Two weeks ago, you were a different person. You ate, you slept, you laughed with your friends, you went to the pool, you watched Netflix without a care in the world. This week, you are a studying machine. Or at least, you are supposed to be.

With finals fast approaching, many students at Maggie Walker are coming to the grim realization that they have less than a week to begin studying. They are flooded with questions: Where should I begin studying? What is the economic policy of mercantilism? Did we even cover this? Where are my notes? Can I memorize all forty-four presidencies in two days?

Students should try to focus on the fact that it is one test and the course of their life is not going to be drastically affected by one test.”

— Ms. Todd

 

While the other queries are more difficult to answer, some of the student body has answers to the first. Frances Heller (’18), a freshman and veteran of midterms, suggests making notecards and timelines. She recommends teaching someone else the content. Frances herself personally explains the topic to her mother, because “if I can get her to understand the information that means that I know the material well.”

The unspoken question, however, is why so few people have begun studying. The answer is prevalent throughout grade levels: lack of motivation. “Finals are definitely hard … since it’s the end of the year and everyone wants it to be summer, studying and having enough motivation to apply oneself is impossible,” said Audrey Paiva (’17).
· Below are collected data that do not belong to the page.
Relaxed point defects in Ti3Si (P63/mmc)

Each is one defect in a periodic cell, named by the atoms that it adds and removes. Nearby atoms may have rearranged, and its site needn't be the most stable one. Unless it was free, the lattice is the bulk crystal's, which may come from another functional.

Pd in place of one Ti atom (PdSi12Ti35), relaxed in r2SCAN:
48
Lattice="8.4436 4.8749 0 -8.4436 4.8749 0 28.1454 0 9.0051" pbc="T T T"
Ti 4.238 0.837 1.124
Si -0.078 3.211 1.131
Pd 3.073 3.203 1.128
Si 5.683 3.201 1.123
Ti 8.479 3.201 1.123
Ti -1.288 5.674 1.129
Ti 1.477 5.725 1.131
Ti 6.94 5.672 1.125
Ti 4.214 5.762 1.123
Ti 9.869 5.851 1.131
Ti 5.602 8.068 1.132
Si 2.817 8.184 1.128
Ti 9.81 8.846 3.302
Si 8.473 1.607 3.361
Ti 11.259 1.727 3.392
Ti 4.248 4.05 3.364
Ti 6.973 4.017 3.38
Ti 15.511 4.024 3.4
Ti 9.891 4.081 3.374
Ti 12.617 4.077 3.394
Si 5.599 6.501 3.375
Ti 8.398 6.522 3.401
Si 11.263 6.514 3.39
Ti 14.106 6.535 3.405
Ti 18.348 0.84 5.638
Ti 19.707 3.205 5.6
Si 16.888 3.256 5.62
Si 22.506 3.263 5.623
Ti 12.622 5.698 5.649
Ti 15.535 5.723 5.613
Ti 18.242 5.694 5.624
Ti 21.163 5.71 5.641
Ti 23.871 5.724 5.615
Ti 16.9 8.074 5.622
Si 19.706 8.138 5.648
Ti 14.055 3.214 5.668
Si 25.304 1.624 7.882
Ti 22.512 1.726 7.87
Ti 18.231 4.022 7.867
Ti 26.768 4.032 7.871
Ti 21.146 4.079 7.888
Ti 23.874 4.072 7.869
Ti 19.652 6.526 7.853
Si 22.52 6.516 7.88
Ti 25.376 6.533 7.856
Si 28.173 6.486 7.895
Ti 23.952 8.922 7.886
Ti 29.512 3.97 7.968

Pd in place of one Si atom (PdSi11Ti36), relaxed in r2SCAN:
48
Lattice="8.4436 4.8749 0 -8.4436 4.8749 0 28.1454 0 9.0051" pbc="T T T"
Ti 4.184 0.834 1.126
Pd 0 3.25 1.126
Ti 2.857 3.19 1.124
Si 5.629 3.25 1.129
Ti 8.444 3.207 1.126
Ti 4.259 5.709 1.126
Ti 6.963 5.681 1.124
Ti 9.924 5.681 1.127
Ti -1.376 5.754 1.124
Ti 1.376 5.754 1.127
Si 2.815 8.125 1.122
Ti 5.587 8.065 1.127
Si 8.443 1.612 3.367
Ti 11.278 1.679 3.377
Ti 7 4.021 3.384
Ti 9.888 4.018 3.377
Ti 15.511 4.045 3.423
Ti 4.276 4.051 3.384
Ti 12.609 4.052 3.377
Si 5.641 6.506 3.367
Ti 8.443 6.535 3.423
Si 11.247 6.507 3.367
Ti 14.055 6.552 3.384
Ti 9.82 8.919 3.423
Ti 18.343 0.841 5.628
Ti 14.073 3.193 5.628
Si 16.887 3.25 5.637
Ti 19.707 3.197 5.626
Si 22.516 3.25 5.628
Ti 12.622 5.719 5.631
Ti 15.523 5.719 5.626
Ti 18.246 5.716 5.628
Ti 21.158 5.709 5.631
Ti 23.875 5.709 5.626
Ti 16.882 8.072 5.631
Si 19.702 8.125 5.62
Ti 26.769 4.044 7.833
Ti 29.522 4.045 7.833
Ti 19.702 6.535 7.833
Si 25.342 1.632 7.89
Ti 22.534 1.677 7.872
Ti 18.257 4.018 7.88
Ti 21.146 4.021 7.872
Ti 23.869 4.051 7.872
Si 22.505 6.506 7.89
Si 28.146 6.487 7.89
Ti 25.311 6.554 7.88
Ti 23.98 8.927 7.88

Mariko Lewis, another sophomore, confirmed this: “Last year … I was super motivated to do really well, especially because it was the last thing I had to before I could relax for summer. But this year, I don’t think I’ll study as hard for finals as much as I did for midterms because I’m super unmotivated.”
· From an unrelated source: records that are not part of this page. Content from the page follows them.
Relaxed structures: Ti8Si7Ge

In Ti8Si7Ge, one Si atom in 14 (site 5 of 5) was replaced by Al, Ga or As. All runs used one cell of 32 atoms, in which the atoms and the lattice relaxed.

Ti8Si7Ge (P2/m), relaxed in PBEsol:
{"group": "P2/m", "cell": {"a": 7.574, "b": 3.602, "c": 8.394, "beta": 90.01}, "sites": [["Ge", "1g", 0.5, 0, 0.5], ["Si", "1a", 0, 0, 0], ["Si", "1c", 0, 0, 0.5], ["Si", "1d", 0.5, 0, 0], ["Si", "2n", 0, 0.5, 0.2517], ["Si", "2n", 0.5, 0.5, 0.7612], ["Ti", "2m", 0.249, 0, 0.7514], ["Ti", "2m", 0.249, 0, 0.2486], ["Ti", "2n", 0.2464, 0.5, 0.5], ["Ti", "2n", 0.2469, 0.5, 0]]}

Al substituting for Si (site 5 of 5) in Ti8Si7Ge (P2/m), 1 in 14, relaxed in PBEsol:
{"group": "C2/m", "cell": {"a": 16.576, "b": 7.299, "c": 7.597, "beta": 90.01}, "sites": [["Al", "2d", 0, 0.5, 0.5], ["Ge", "4i", 0.2448, 0.5, 0.5], ["Si", "2a", 0, 0, 0], ["Si", "2b", 0, 0.5, 0], ["Si", "2c", 0, 0, 0.5], ["Si", "4i", 0.2492, 0, 0], ["Si", "8j", 0.1171, 0.2534, 0.5001], ["Si", "8j", 0.1273, 0.2446, 0], ["Ti", "4i", 0.1237, 0.5, 0.7583], ["Ti", "4i", 0.124, 0.5, 0.2417], ["Ti", "4i", 0.126, 0, 0.7464], ["Ti", "4i", 0.1263, 0, 0.2537], ["Ti", "8j", 0.0001, 0.2427, 0.2404], ["Ti", "8j", 0.2498, 0.25, 0.7508]]}

Ga substituting for Si (site 5 of 5) in Ti8Si7Ge (P2/m), 1 in 14, relaxed in PBEsol:
{"group": "C2/m", "cell": {"a": 16.622, "b": 7.274, "c": 7.594, "beta": 90.01}, "sites": [["Ga", "2b", 0, 0.5, 0], ["Ge", "4i", 0.2468, 0.5, 0], ["Si", "2a", 0, 0, 0], ["Si", "2c", 0, 0, 0.5], ["Si", "2d", 0, 0.5, 0.5], ["Si", "4i", 0.25, 0, 0.5], ["Si", "8j", 0.1193, 0.2498, 0], ["Si", "8j", 0.1263, 0.2476, 0.5], ["Ti", "4i", 0.1236, 0.5, 0.2549], ["Ti", "4i", 0.1237, 0.5, 0.7452], ["Ti", "4i", 0.1255, 0, 0.2495], ["Ti", "4i", 0.1256, 0, 0.7505], ["Ti", "8j", 0.0001, 0.2438, 0.7427], ["Ti", "8j", 0.2499, 0.25, 0.2526]]}

As substituting for Si (site 5 of 5) in Ti8Si7Ge (P2/m), 1 in 14, relaxed in PBEsol:
{"group": "C2/m", "cell": {"a": 17.169, "b": 7.208, "c": 7.506, "beta": 93.18}, "sites": [["As", "2d", 0, 0.5, 0.5], ["Ge", "4i", 0.2475, 0, 0.5008], ["Si", "2a", 0, 0, 0], ["Si", "2b", 0, 0.5, 0], ["Si", "2c", 0, 0, 0.5], ["Si", "4i", 0.2466, 0.5, 0.0012], ["Si", "8j", 0.123, 0.2552, 0.0006], ["Si", "8j", 0.1268, 0.2418, 0.5004], ["Ti", "4i", 0.124, 0, 0.7583], ["Ti", "4i", 0.1245, 0, 0.2427], ["Ti", "4i", 0.1251, 0.5, 0.7461], ["Ti", "4i", 0.1258, 0.5, 0.2548], ["Ti", "8j", 0.0005, 0.2497, 0.2498], ["Ti", "8j", 0.2497, 0.2508, 0.7584]]}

Teachers have not helped to make students prepare or feel prepared. “A bunch of teachers are giving us tests the week before exams,” lamented Lewis. Other students feel that the teachers do not design the exams for student success. “I wish that teachers would do their best to design the tests in a way that would reward those who have the best understanding of the topic rather than those who simply memorize facts,” said Heller. Harish Tekriwal (’17) agreed: “I think most teachers are pretty good about being fair to students…but I do wish teachers asked less for intricate details and instead tested on more broad, overarching themes.”

So although you put off your studying until the last week, what should you do? A number of students feel that cramming, the trademark study method of the Maggie Walker Green Dragons, is a valid course of action. Junior John Li is an expert in the practice of cramming. “If it’s a class that requires lots of practice problems, like math or chem[istry], I’ll cram for two days doing practice problems. If it’s a class that’s more conceptual like government, I’ll take a day,” Li said.
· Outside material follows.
Relaxed structures: Pd2Al with Cu on 2 of 16 Pd sites and Sb on 2 of 8 Al sites

The cell and atoms relaxed within their starting symmetry. The learned potential PET-MAD chose the sites of any additives.

The crystal (Al3CuPd7Sb), relaxed in r2SCAN:
{"group": "Pm", "cell": {"a": 5.461, "b": 4.084, "c": 7.979, "beta": 91.18}, "sites": [["Al", "1a", 0.3184, 0, 0.5996], ["Al", "1b", 0.1932, 0.5, 0.1207], ["Al", "1b", 0.6999, 0.5, 0.3963], ["Cu", "1b", 0.0752, 0.5, 0.765], ["Pd", "1a", 0.2997, 0, 0.9352], ["Pd", "1a", 0.4527, 0, 0.2921], ["Pd", "1a", 0.8476, 0, 0.5605], ["Pd", "1a", 0.953, 0, 0.2161], ["Pd", "1b", 0.1701, 0.5, 0.4376], ["Pd", "1b", 0.5518, 0.5, 0.7064], ["Pd", "1b", 0.6419, 0.5, 0.0789], ["Sb", "1a", 0.7965, 0, 0.8918]]}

Finals are definitely hard… having enough motivation to apply oneself is impossible.”

— Audrey Paiva

Chemistry teacher Ms. Todd strongly does not recommend cramming, but she also does not recommend stressing. “I think that students should try to focus on the fact that it is one test and the course of their life is not going to be drastically affected by one test,” she said. “I think they should look over their notes for exam material and mark anything they don’t know, understand, or have questions on.”

Alternatively, students could begin studying early (or at least, earlier). A model to follow would be that of Kaan Sahingur (’17): “The key is to start studying for exams early. I usually start studying for exams over spring break, and you want to spend at least an hour every day since then studying, including weekends,” he advised.